The National Security Agency's collection of phone metadata will be allowed to continue during the 180-day wind-down period authorized by Congress in June, a U.S. appeals court ruled on Thursday.
The 2nd U.S. Circuit Court of Appeals in New York struck down a preliminary injunction sought by the American Civil Liberties Union, which would have halted the mass surveillance program immediately, Reuters said. The injunction was opposed by the U.S. Department of Justice.
As a result of today's decision, legal limits on the NSA will only take effect on Nov. 29, as planned.
"An abrupt end to the program would be contrary to the public interest in effective surveillance of terrorist threats, and Congress thus provided a 180-day transition period," wrote Circuit Judge Gerard Lynch. "Under the circumstances, we will defer to that reasonable decision."
Lynch was responsible for authoring a May decision which found the metadata collection illegal.
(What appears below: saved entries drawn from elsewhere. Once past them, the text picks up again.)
Calculated properties

## amorphous InGaZnO4 with 6.9 OH per nm², reaction OH* + N2H4 → NHNH2* + H2O (surface group's replacement), 1.16 nm² cell
r2SCAN+rVV10 results
remark: not checked against measurements; one patch of a glass that a learned potential made
ΔE_ads of the pre-reaction complex (negative when bound): -1.45 eV
reaction energy with reactants and products at infinite separation: -0.21 eV
reaction energy ΔE from non-interacting reactants to adsorbed products, desorption not included: -1.21 eV
E_des of the gas-phase product: 1.00 eV

## Mg in place of one Ru atom 4.6 Å below the Ru(10-10) surface
BEEF-vdW on rescaled rev-vdW-DF2 geometries results
remark: the same calculation in rev-vdW-DF2 missed its lab check on pure metals
Mg_Ru defect formation energy with chemical potentials from solid Mg and solid Ru: 0.57 eV

## bond-switching model of amorphous SiO2 at normal density, reaction Si-O + NH3 → Si-NH2 + H-O of one molecule with one Si-O bond, mean from a sample of 3 typical bonds
rev-vdW-DF2 on r2SCAN+rVV10 geometries results
remark: the same calculation in r2SCAN+rVV10 missed its lab check on reaction energies; the glass is a bond-switching model; at some sites the attacked bond doesn't fully break
ΔEr with respect to the isolated gas molecule and the empty glass host (exothermic if < 0): 1.19 eV

## freestanding (110)-oriented monoclinic HfO2 (P21/c) thin film with a thickness of 5 cation layers, clean slab
HSE06 on r2SCAN+rVV10 geometries results
remark: not checked against measurements; the k-mesh can miss a band edge
electron affinity χ referenced to the bulk CBM on the side with the higher vacuum level: 1.26 eV
depth of the bulk conduction band minimum below vacuum on the lower-vacuum-level side: 1.22 eV

## S substituting for Al at the Σ5 (310)[001] symmetric tilt grain boundary in RuAl with the CsCl structure, ground-state solute position, one solute per 0.84 nm² of boundary
r²SCAN results
nearest Ru neighbor distance of the S solute: 2.30 Å
nearest Al neighbor distance of the S solute: 2.57 Å
Bader partial charge of the S impurity atom: -0.88 e
atomic volume of the S solute (Voronoi): 13.9 Å3

## H-terminated Si(100)-(2×1) (initially one H per dimer atom) with 6.8 H atoms per nm² replaced by F, recoil ejection of F from the surface, outermost F coordinated to 1 Si of the surface, kicked straight out along the normal, lateral cell area 1.18 nm², 0 K
HSE06 on r2SCAN geometries results
remark: the same calculation in r2SCAN missed its lab check on differences between elements' cohesive energies
neutral F removal energy at frozen geometry: 5.61 eV

## (Zn, Ti)-codoped w-AlN with Zn on 8.33% and Ti on 8.33% of cation sites, (0001) film, 0% biaxial strain, one Al40Zn4Ti4N48 SQS
r²SCAN results
remark: not checked against measurements
stiffened longitudinal acoustic velocity along c: 10.02 km/s

## O diffusion along the Σ11 (113)[1-10] symmetric tilt grain boundary in fcc Cu
r²SCAN results
remark: this method missed its lab check
solute segregation energy from the preferred site in bulk copper (negative for binding): -0.69 eV

## bare Mo(110) slab, inhibitor layer of 1,2,4-triazole (bound by triazole → C2H3N3*), in-plane cell area 1.54 nm², areal density of 0.7 molecules/nm²
r2SCAN+rVV10 results
mean C–Mo bond distance between adsorbate and surface: 2.48 Å
mean N–Mo bond distance between adsorbate and surface: 2.13 Å
Bader charge of the largest adsorbed moiety of a molecule, averaged over the molecules: -1.94 e
difference in cell dipole moment, inhibited minus uninhibited surface (positive if its positive end points outward): 0.30 e Å

## the gas-phase reaction NbCl4(SMe) → NbCl4 + SMe
a collision-limit estimate on PBE0-D3(BJ) results
remark: not checked against measurements
upper-limit estimate of log10(k∞ / s⁻¹) at T = 200 °C: -3.1
upper-limit estimate of log10(k∞ / s⁻¹) at T = 300 °C: 0.7
upper-limit estimate of log10(k∞ / s⁻¹) at T = 400 °C: 3.3

## zb-AlN:Mg,Si with Mg on 12.5% and Si on 12.5% of cation sites, zero stress, one Al36Mg6Si6N48 special quasirandom structure (SQS)
HSE06 on r2SCAN+rVV10 geometries results
remark: this method missed its lab check
calculated energy gap (counting any defect levels): 3.7 eV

* hexagonal Ca$_2$PdCuP$_2$ (space group P$\bar{6}$m2, No. 187), +2% biaxial strain in (0001), no Poisson relaxation: HSE06 hybrid DFT density of states within about 0.2 eV of the Fermi energy 0.147 states/eV per atom
* tetragonal Ti$_3$Mo$_5$ (space group P4/mmm, No. 123): HSE03 density of states within about 0.2 eV of the Fermi energy 0.956 states/eV per atom
* monoclinic SrCaPd$_2$Al$_4$Si$_2$ (space group C2, No. 5), +2.4% biaxial strain in (100), no Poisson relaxation: HSE06 hybrid DFT density of states within about 0.2 eV of the Fermi energy 0.227 states/eV per atom, total energy per atom referenced to zero strain 13.29 meV/atom, direction-averaged in-plane stress σ$_{ip}$ (positive for tension) 4.325 GPa
* hexagonal SrPtCu$_4$ (space group P$\bar{6}$m2, No. 187): GAM density of states within about 0.2 eV of the Fermi energy 0.298 states/eV per atom
* tetragonal SrCuSb$_2$ (space group P4/nmm, No. 129): r2SCAN meta-GGA density of states within about 0.2 eV of the Fermi energy 0.443 states/eV per atom
* orthorhombic Ta$_2$Cu (space group Fmmm, No. 69): DFT (PBEsol) density of states within about 0.2 eV of the Fermi energy 0.710 states/eV per atom, mean carrier speed at the Fermi energy 4.893 10⁵ m/s
* Pu4BiPb3 (space group Pm-3m): HSE06 hybrid DFT (remark: not the ground state) density of states within about 0.2 eV of the Fermi energy 0.838 states/eV per atom, spin polarization ratio near the Fermi energy 3.12 %, largest local spin magnetic moment μ$_{spin}$ 5.478 μB
* tetragonal VMo$_2$SiN$_2$ (space group P4mm, No. 99): DFT (PBEsol) density of states within about 0.2 eV of the Fermi energy 0.636 states/eV per atom
* tetragonal Pd$_8$Mn (space group I4/mmm, No. 139): WC density of states within about 0.2 eV of the Fermi energy 1.373 states/eV per atom, spin polarization ratio near the Fermi energy 12.56 %, largest local spin magnetic moment μ$_{spin}$ 3.811 μB
* tetragonal ZrPt$_2$Si$_2$ (space group I4/mmm, No. 139): DFT (PBEsol) density of states within about 0.2 eV of the Fermi energy 0.665 states/eV per atom
* Ba2NiPtRu2Ge4 (space group P-4m2): DFT (PBEsol) density of states within about 0.2 eV of the Fermi energy 0.382 states/eV per atom
* orthorhombic Mg$_2$PtPd$_3$ (space group Cmmm, No. 65), +2.25% biaxial strain in (001), no Poisson relaxation: HSE12s density of states within about 0.2 eV of the Fermi energy 0.274 states/eV per atom, total energy per atom referenced to zero strain 12.28 meV/atom, direction-averaged in-plane stress σ$_{ip}$ (positive for tension) 5.376 GPa
* NbPt3 (space group Pm-3m), on the lattice of NbIr3: HSE06 hybrid DFT density of states within about 0.2 eV of the Fermi energy 0.996 states/eV per atom, mean carrier speed at the Fermi energy 3.359 10⁵ m/s, G$_{VRH}$ 96.90 GPa, polycrystalline Young's modulus (Hill) 267.3 GPa, stiffness matrix element C11 485.0 GPa, stiffness matrix element C12 310.6 GPa
* tetragonal TaW$_2$Al$_5$ (space group P4/mmm, No. 123): DFT (PBEsol) density of states within about 0.2 eV of the Fermi energy 0.676 states/eV per atom
* tetragonal MnRh$_5$Ag$_2$ (space group I4/mmm, No. 139), in the MnRh$_5$Cu$_2$ lattice: r2SCAN meta-GGA density of states within about 0.2 eV of the Fermi energy 0.889 states/eV per atom, spin polarization ratio near the Fermi energy 35.72 %, largest local spin magnetic moment μ$_{spin}$ 3.287 μB
* hexagonal Ru$_3$Ge (space group P6$_3$/mmc, No. 194): HSE06 hybrid DFT density of states within about 0.2 eV of the Fermi energy 0.961 states/eV per atom, stiffness matrix element C11 330.6 GPa, stiffness matrix element C12 299.6 GPa, stiffness matrix element C13 215.3 GPa, stiffness matrix element C33 497.4 GPa, stiffness matrix element C44 -7.65 GPa
* orthorhombic Zr$_3$Rh$_2$PdAlIn$_2$ (space group Amm2, No. 38), (001) biaxial strain, ε = -2%: HSE06 hybrid DFT density of states within about 0.2 eV of the Fermi energy 0.297 states/eV per atom, direction-averaged in-plane stress σ$_{ip}$ (positive for tension) -4.114 GPa
* tetragonal WCo$_2$Zn (space group P4/mmm, No. 123), (001) biaxial strain, ε = -0.8%: DFT (PBEsol) density of states within about 0.2 eV of the Fermi energy 0.716 states/eV per atom, mean carrier speed at the Fermi energy 4.011 10⁵ m/s, total energy per atom referenced to zero strain 1.590 meV/atom, direction-averaged in-plane stress σ$_{ip}$ (positive for tension) -2.502 GPa
* orthorhombic W$_3$C$_2$ (space group Cmcm, No. 63): HISS density of states within about 0.2 eV of the Fermi energy 0.219 states/eV per atom
* monoclinic NbPt$_2$Se$_4$Te$_2$ (space group Cm, No. 8): rev-vdW-DF2 (remark: doubtful: the average over energy may be far from the value at the Fermi level itself, and can even change the other way) density of states within about 0.2 eV of the Fermi energy 0.476 states/eV per atom
* monoclinic TaWMoS$_6$ (space group Cm, No. 8), (001) biaxial strain, ε = -2%: rev-vdW-DF2 density of states within about 0.2 eV of the Fermi energy 0.331 states/eV per atom, total energy per atom referenced to zero strain 7.421 meV/atom, direction-averaged in-plane stress σ$_{ip}$ (positive for tension) -3.255 GPa
* orthorhombic W$_2$Ru$_5$Ni (space group Amm2, No. 38), (001) biaxial strain, ε = +1%: MS-B86bl density of states within about 0.2 eV of the Fermi energy 0.650 states/eV per atom
* B11 TiAu, uniaxially strained by -1.6% along [001]: DFT-LDA density of states within about 0.2 eV of the Fermi energy 0.509 states/eV per atom, mean carrier speed at the Fermi energy 4.009 10⁵ m/s, total energy per atom referenced to zero strain 2.005 meV/atom, uniaxial stress (+ tensile, − compressive) -2.295 GPa
* TiCo2Sn (space group P4/mmm), +1% biaxial strain in the (001) plane, other dimensions held: DFT-LDA density of states within about 0.2 eV of the Fermi energy 0.907 states/eV per atom, mean carrier speed at the Fermi energy 1.853 10⁵ m/s, spin polarization ratio near the Fermi energy -22.79 %, largest local spin magnetic moment μ$_{spin}$ 0.679 μB [experimental value: unstrained TiCo2Sn (Fm-3m): ordered moment 1.03 μB (for Co, Moment per Co)]
* Ag5Cu3 (space group P4/mmm): AM05 density of states within about 0.2 eV of the Fermi energy 0.273 states/eV per atom
* cubic ScBi (space group Pm$\bar{3}$m, No. 221): DFT (PBEsol) density of states within about 0.2 eV of the Fermi energy 1.479 states/eV per atom
* rhombohedral Y$_5$N (space group R$\bar{3}$m, No. 166), uniaxially strained by -2.25% along [1$\bar{1}$00]: HSE06 hybrid DFT density of states within about 0.2 eV of the Fermi energy 0.823 states/eV per atom, total energy per atom referenced to zero strain 4.122 meV/atom, uniaxial stress (+ tensile, − compressive) -2.151 GPa
* tetragonal Sr$_2$CuPd$_3$P$_4$ (space group P$\bar{4}$m2, No. 115), (001) biaxial strain, ε = +1.5%: revTPSS (remark: doubtful) density of states within about 0.2 eV of the Fermi energy 0.384 states/eV per atom
* rhombohedral Pt$_3$Cu$_4$ (space group R3m, No. 160), (0001) biaxial strain, ε = +1%: HSE06 hybrid DFT density of states within about 0.2 eV of the Fermi energy 0.333 states/eV per atom
* tetragonal Ti$_3$Ru$_5$ (space group P4/mmm, No. 123): mBEEF density of states within about 0.2 eV of the Fermi energy 0.734 states/eV per atom
* cubic Ba$_4$AsS$_3$ (space group Pm$\bar{3}$m, No. 221): DFT (PBEsol) density of states within about 0.2 eV of the Fermi energy 0.490 states/eV per atom, G$_{VRH}$ 20.90 GPa, polycrystalline Young's modulus (Hill) 53.99 GPa, stiffness matrix element C11 86.40 GPa, stiffness matrix element C12 21.51 GPa, stiffness matrix element C44 15.46 GPa
* orthorhombic TiVB$_2$ (space group Amm2, No. 38): WC density of states within about 0.2 eV of the Fermi energy 0.476 states/eV per atom, mean carrier speed at the Fermi energy 3.609 10⁵ m/s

The next month Congress passed the USA Freedom Act, enabling the upcoming restrictions on the NSA, though critics have complained that the bill didn't go far enough in limiting surveillance.
In 2013, former NSA contractor Edward Snowden leaked documents to The Guardian proving that the agency was collecting massive amounts of data in the U.S. and abroad, sweeping up phone records and Internet traffic from innocent people and suspected terrorists alike. In many cases the NSA benefited from collusion by carriers like AT&T and Verizon, as well as major U.S. tech companies.
Apple was named as an NSA target in the Snowden documents, although it quickly denied knowledge of the PRISM program or providing direct access to servers. Since then, the company is known to have at least complied with NSA requests for data, as evidenced by so-called "warrant canaries" disappearing from its transparency reports.